Motivate people to do it. (Buy the program, buy into the deal, etc.)
If that is someone's marketing goal, it would explain the uber-hype and big promises in the sales pitches for most self-help and mlm training programs, and for network marketing itself by its leaders and salespeople. You know...
"Want to recruit 8 out of 10 people?
"Find only hitters who will do $100,000 per year..."
"If I could show you a way to make $5,000-10,000/mo working 5-7 hours a week, would you be interested?"
"It's easy, anyone can do it."
"Everyone will want the product. It sells itself."
Etc...
These pitches have motivated plenty of people to buy into whatever's being offered.
Now, says my friend, marketing's goal must be to "motivate them to do it" because, how do we know who will succeed? Hey, we're giving everyone a chance at the American dream with [our mlm or training program], who are you do decide who will succeed or not?
So we should motivate them to buy the program or buy into the deal, and "let the natural order of things weed them out..."
And so the ticket-to-success sales go on.
He has a point. I know he does.
What bothers me is this: no one tells the buyers, sometimes giddy with hopes and dreams, the rules of the game or the probabilities of success, before they buy their tickets or before the game starts. Most pitches (and those marketing them) not only hide the truth, they make promises and offer up images that are patently false (product sells itself, recruit 8 out of 10, etc.) - to motivate them to buy in. Only much later, when it's too late and they're in knee deep or more, do they find out what they got into.
Is that a good thing?
There's a name for purposely keeping information back from those who don't know - sins of information...
"It is common," write the Freakonomics authors, "for one party to a transaction to have better information than another party." This is typically used to the disadvantage of the novice.

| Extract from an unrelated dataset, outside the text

Estimates from a network trained on simulations (not first-principles results).

ML-r2SCAN meta-GGA gives Si at infinite dilution in Sn in #141 a heat of solution with respect to the pure elemental solute of 0.9 eV. ML-r2SCAN meta-GGA predicts that Al at infinite dilution in Nb in #229 has a heat of solution with respect to the pure elemental solute of -0.7 eV. ML-r2SCAN meta-GGA gives Ti at infinite dilution in V in #229 a heat of solution with respect to the pure elemental solute of 0.4 eV. ML-r2SCAN meta-GGA predicts that Cu at infinite dilution in Zr in #194 has a heat of solution with respect to the pure elemental solute of 0.6 eV. ML-r2SCAN meta-GGA predicts that a dilute Ru solute in Al in Fm-3m has a heat of solution with respect to the pure elemental solute of -1.8 eV. ML-r2SCAN meta-GGA gives W at infinite dilution in Ti in #194 a heat of solution with respect to the pure elemental solute of 0.8 eV. ML-r2SCAN meta-GGA gives Si at infinite dilution in bcc Hf a heat of solution with respect to the pure elemental solute of -0.6 eV. ML-r2SCAN meta-GGA predicts that a dilute S solute in Au in Fm-3m has a heat of solution with respect to the pure elemental solute of 1.4 eV. ML-r2SCAN meta-GGA predicts that Sr at infinite dilution in A15 W has a heat of solution with respect to the pure elemental solute of 6.5 eV. ML-r2SCAN meta-GGA gives a dilute Si solute in Mo in Im-3m a heat of solution with respect to the pure elemental solute of -0.5 eV. ML-r2SCAN meta-GGA predicts that a dilute Ga solute in Y in P4132 has a heat of solution with respect to the pure elemental solute of -1.1 eV.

This situation leads to many crimes which the authors describe as "sins of information. Most of them involved an expert or a gang of experts, promoting false information or hiding true information..."
Do we really have to lead with half truths or worse?
Can you picture the caravans? Tens of thousands of folks in our field moving on, their tickets-to-success used up, mostly women, the losers in this game. Broke in spirit or pocketbook, they blame themselves. Because of course, they keep seeing those promises and hearing the rare big success story repeated over and over, so they've concluded "It must be me."
That seems wrong to me.
Am I too sensitive about our marketing rhetoric?
Or are we (who market 'tickets to success') just too chicken to ask for people who are up for a challenge - perhaps because there are fewer of them?
People who want to OVERCOME to achieve, who want to amount to something, who want to be somebody and learn how to survive the many obstacles, including discouragement and ridicule, that are bound to come on anyone's journey to finding (and doing) something meaningful in their lives?